EXCERPTED TEXT.
--- START ---

The interest of the distinction between analog and digital machines is even more striking if we consider the relationship between semantics and syntax in these two forms of communication. . . . It is impossible to translate the rich semantics of the analog into any digital form for communication to another organism. This is true both of the most trivial sensations (biting you tongue, for example) and the most enviable situations (being in love). It is impossible to precisely describe such events except by recourse to unnamable common experience (a continuum). But this imprecision carries with it a fundamental and probably essential ambiguity: a clenched fist [for example] may communicate excitement, fear, anger, impending assault, frustration, ‘Good morning’, or revolutionary zeal. The digital, on the other hand, because it is concerned with boundaries and because it depends upon arbitrary combination, has all the syntax  to be precise and may be entirely unambiguous. Thus what the analog gains in semantics it loses in syntactics, and what the digital gains in syntactics it loses in semantics. Thus it is that because the analog does not possess the syntax necessary to say ‘No’ or to say anything involving ‘not’, one can REFUSE or REJECT in the analog but one cannot DENY or NEGATE.(pp.162-163)

. . .

 

He goes on to discuss the unique qualities of humans, as distinct from other organisms, in the functional use of these two processes of communication, analog and digital.

 

If we leave the computers from which the distinction [of forms or processes] was originally drawn and look at communication between organisms, it seems that human beings are the only organisms to use the FUNCTIONS of both processes for communication with peers. Moreover, humans seem to be the only animals capable of using one mode in place of the other, for natural language and human communication are both digital and analog in both form and function. Formally, the poet may employ devices such as alliteration or onomatopoeia or association to make the digital elements on the page or in his reading into analogs or in order to evoke analog sensations. Functionally, the politician may employ the analog context of his digital text to obscure or replace the text, as we saw in the television campaign  for the 1970 US elections, for example. He may in other words be apparently conveying denotative information about issues and events when in fact he is actually talking about his relationship to his audience and their relationship to the image and images he projects. In such a context, the ‘conceptual’ value of the digital information is zero . . . .

--- END ---

WHAT YOU SHOULD DO. According to the excerpted text on analog and digital communication, what does the analog lack that would be needed to say "No" or anything involving "not"?

DATA FOR ANALYSIS.
--- START ---

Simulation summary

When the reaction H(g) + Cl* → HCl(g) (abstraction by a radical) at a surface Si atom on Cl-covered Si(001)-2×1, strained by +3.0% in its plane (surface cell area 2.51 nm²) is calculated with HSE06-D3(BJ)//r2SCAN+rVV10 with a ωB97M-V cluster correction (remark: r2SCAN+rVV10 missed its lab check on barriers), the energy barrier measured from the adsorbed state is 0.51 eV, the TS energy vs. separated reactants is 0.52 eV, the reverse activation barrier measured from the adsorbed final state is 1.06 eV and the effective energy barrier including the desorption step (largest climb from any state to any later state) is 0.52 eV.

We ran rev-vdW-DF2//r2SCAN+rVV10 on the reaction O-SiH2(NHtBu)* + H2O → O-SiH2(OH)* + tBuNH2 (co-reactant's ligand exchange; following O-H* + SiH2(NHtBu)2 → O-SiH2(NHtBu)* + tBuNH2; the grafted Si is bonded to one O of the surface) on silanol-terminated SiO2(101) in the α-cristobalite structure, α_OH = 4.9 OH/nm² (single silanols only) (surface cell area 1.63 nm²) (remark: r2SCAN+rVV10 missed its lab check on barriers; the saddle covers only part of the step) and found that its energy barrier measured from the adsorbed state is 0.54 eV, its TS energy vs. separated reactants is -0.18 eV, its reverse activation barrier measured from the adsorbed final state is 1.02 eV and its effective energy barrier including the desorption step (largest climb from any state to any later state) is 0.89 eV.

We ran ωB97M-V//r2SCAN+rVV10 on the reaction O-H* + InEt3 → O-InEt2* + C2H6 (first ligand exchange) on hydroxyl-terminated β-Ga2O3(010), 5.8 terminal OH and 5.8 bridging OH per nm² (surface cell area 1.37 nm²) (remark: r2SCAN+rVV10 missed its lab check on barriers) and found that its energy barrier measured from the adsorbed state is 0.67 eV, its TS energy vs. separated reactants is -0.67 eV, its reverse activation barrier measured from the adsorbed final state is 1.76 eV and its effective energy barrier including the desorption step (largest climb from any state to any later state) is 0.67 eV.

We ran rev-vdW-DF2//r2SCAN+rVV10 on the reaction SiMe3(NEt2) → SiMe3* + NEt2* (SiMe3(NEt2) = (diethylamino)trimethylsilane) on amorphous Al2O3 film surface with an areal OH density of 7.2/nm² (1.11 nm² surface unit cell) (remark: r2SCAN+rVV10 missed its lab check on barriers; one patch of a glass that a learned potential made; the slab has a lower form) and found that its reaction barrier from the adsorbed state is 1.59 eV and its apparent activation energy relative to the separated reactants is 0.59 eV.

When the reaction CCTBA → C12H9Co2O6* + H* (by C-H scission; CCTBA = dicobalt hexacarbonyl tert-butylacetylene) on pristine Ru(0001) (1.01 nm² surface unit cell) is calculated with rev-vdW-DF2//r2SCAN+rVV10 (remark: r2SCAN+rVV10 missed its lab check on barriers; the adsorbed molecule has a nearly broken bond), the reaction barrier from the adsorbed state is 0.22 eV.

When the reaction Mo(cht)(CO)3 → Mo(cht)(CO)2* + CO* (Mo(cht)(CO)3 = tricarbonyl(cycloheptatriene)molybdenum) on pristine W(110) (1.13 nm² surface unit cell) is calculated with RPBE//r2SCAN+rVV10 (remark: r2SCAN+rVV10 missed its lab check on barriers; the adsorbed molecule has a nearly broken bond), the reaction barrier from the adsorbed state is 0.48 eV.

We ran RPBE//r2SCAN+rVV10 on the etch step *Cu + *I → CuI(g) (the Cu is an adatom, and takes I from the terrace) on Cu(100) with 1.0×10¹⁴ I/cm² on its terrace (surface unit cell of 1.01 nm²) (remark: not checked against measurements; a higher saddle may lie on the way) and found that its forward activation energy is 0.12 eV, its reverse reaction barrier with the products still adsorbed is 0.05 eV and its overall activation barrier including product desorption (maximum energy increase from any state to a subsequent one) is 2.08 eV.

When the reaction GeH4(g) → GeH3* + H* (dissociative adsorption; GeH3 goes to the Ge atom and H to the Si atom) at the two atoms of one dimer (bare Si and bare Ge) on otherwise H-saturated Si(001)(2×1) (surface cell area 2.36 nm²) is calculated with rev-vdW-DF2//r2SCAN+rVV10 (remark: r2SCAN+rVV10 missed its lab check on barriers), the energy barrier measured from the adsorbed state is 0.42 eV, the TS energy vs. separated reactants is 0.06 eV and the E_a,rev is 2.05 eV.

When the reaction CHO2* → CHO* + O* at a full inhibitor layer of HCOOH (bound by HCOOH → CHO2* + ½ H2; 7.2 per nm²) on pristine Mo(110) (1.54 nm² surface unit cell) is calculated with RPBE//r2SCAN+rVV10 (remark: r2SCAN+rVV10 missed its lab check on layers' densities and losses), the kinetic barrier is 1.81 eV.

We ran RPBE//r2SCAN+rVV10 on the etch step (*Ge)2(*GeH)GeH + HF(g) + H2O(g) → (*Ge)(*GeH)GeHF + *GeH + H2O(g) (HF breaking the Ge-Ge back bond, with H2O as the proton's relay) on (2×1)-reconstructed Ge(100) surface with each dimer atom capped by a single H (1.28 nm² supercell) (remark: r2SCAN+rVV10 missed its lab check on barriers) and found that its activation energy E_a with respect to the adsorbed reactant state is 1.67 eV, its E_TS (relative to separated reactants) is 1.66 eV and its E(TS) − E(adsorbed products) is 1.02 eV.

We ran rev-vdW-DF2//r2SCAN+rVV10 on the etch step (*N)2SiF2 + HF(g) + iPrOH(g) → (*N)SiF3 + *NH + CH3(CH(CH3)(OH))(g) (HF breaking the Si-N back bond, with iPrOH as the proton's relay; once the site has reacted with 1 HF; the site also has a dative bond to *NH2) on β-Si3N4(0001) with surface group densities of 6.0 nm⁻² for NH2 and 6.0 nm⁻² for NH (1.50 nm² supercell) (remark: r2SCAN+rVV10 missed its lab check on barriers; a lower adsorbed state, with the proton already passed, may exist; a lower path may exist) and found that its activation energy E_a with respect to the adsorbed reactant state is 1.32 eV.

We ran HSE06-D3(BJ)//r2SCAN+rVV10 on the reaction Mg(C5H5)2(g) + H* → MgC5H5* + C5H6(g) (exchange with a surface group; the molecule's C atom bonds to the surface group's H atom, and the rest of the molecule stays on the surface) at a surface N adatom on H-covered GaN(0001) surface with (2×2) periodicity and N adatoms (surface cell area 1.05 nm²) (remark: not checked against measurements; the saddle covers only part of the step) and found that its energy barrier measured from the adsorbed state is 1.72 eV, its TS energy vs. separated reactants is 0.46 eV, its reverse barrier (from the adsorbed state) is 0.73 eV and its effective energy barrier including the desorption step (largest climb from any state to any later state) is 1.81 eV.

--- END ---
--- START ---

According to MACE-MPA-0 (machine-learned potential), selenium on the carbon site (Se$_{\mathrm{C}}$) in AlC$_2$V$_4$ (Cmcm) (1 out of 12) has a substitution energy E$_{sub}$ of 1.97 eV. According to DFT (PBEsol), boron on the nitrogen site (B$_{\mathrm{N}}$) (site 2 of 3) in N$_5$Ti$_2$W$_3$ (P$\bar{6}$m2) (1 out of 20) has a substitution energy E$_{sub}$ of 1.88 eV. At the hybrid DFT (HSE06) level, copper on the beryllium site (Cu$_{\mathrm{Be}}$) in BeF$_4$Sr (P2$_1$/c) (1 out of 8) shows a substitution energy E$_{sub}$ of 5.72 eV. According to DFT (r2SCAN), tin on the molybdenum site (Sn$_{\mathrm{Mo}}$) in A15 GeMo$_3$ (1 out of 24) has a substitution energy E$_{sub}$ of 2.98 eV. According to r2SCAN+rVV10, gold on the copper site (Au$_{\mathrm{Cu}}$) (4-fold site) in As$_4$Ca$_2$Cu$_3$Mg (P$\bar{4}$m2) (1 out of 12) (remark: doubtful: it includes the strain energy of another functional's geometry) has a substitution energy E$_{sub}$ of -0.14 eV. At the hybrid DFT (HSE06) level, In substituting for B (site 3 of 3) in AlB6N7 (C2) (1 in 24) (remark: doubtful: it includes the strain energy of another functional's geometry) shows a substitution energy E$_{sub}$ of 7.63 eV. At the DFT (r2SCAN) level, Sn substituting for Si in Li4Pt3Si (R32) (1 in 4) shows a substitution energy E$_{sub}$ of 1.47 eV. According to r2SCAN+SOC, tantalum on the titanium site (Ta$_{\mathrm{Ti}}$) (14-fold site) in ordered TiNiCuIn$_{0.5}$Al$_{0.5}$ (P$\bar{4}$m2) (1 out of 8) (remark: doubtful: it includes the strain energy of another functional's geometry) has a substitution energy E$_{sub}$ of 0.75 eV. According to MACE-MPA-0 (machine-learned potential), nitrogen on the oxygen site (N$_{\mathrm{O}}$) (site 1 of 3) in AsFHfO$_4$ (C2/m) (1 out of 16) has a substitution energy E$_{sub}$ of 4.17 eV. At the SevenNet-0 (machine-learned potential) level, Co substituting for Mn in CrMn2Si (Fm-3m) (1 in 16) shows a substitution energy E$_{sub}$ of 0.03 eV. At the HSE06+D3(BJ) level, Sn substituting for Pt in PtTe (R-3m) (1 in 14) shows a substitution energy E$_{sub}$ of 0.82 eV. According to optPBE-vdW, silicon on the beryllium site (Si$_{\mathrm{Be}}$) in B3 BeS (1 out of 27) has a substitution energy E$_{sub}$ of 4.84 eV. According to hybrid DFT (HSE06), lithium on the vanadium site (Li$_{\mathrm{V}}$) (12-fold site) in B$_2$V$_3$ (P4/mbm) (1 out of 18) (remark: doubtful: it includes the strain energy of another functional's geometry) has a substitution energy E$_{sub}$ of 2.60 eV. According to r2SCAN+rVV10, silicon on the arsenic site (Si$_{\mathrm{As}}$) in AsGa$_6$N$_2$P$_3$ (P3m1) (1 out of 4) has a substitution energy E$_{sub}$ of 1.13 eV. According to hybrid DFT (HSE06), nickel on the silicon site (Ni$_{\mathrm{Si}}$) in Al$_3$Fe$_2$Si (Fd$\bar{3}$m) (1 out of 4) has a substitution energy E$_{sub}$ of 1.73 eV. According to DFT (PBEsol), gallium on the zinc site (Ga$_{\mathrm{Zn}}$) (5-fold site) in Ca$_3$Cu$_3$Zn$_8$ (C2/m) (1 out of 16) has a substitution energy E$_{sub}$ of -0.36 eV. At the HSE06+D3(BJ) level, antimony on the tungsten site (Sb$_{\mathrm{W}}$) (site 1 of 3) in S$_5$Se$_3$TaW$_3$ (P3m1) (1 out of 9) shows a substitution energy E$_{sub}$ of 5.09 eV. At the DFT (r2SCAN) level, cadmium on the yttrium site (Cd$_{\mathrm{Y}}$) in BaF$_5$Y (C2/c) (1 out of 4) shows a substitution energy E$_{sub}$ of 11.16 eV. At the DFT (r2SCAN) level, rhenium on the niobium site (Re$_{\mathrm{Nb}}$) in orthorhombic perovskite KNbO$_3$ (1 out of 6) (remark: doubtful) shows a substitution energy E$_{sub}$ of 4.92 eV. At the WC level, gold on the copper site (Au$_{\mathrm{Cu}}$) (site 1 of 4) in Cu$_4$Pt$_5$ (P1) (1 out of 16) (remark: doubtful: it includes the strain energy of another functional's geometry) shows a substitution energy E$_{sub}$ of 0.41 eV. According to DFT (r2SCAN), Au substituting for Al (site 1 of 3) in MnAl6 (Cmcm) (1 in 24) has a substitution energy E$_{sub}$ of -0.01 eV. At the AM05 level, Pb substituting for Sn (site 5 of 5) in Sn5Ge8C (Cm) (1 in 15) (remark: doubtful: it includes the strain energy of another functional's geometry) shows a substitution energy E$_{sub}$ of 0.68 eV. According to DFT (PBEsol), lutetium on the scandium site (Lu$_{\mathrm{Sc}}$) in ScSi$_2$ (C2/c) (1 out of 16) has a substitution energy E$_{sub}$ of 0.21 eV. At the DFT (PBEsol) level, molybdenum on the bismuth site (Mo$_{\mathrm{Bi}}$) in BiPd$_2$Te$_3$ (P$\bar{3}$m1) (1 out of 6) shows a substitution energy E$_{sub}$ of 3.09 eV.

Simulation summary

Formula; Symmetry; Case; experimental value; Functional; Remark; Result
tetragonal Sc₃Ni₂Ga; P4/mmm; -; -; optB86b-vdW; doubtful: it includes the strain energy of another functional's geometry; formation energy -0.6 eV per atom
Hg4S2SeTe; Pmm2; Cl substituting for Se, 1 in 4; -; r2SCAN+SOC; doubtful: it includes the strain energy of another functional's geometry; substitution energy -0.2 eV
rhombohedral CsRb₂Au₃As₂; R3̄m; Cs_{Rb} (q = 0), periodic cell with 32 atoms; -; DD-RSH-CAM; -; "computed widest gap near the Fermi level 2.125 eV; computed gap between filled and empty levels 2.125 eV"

--- END ---

ANSWER TO THIS PROBLEM. The necessary syntax.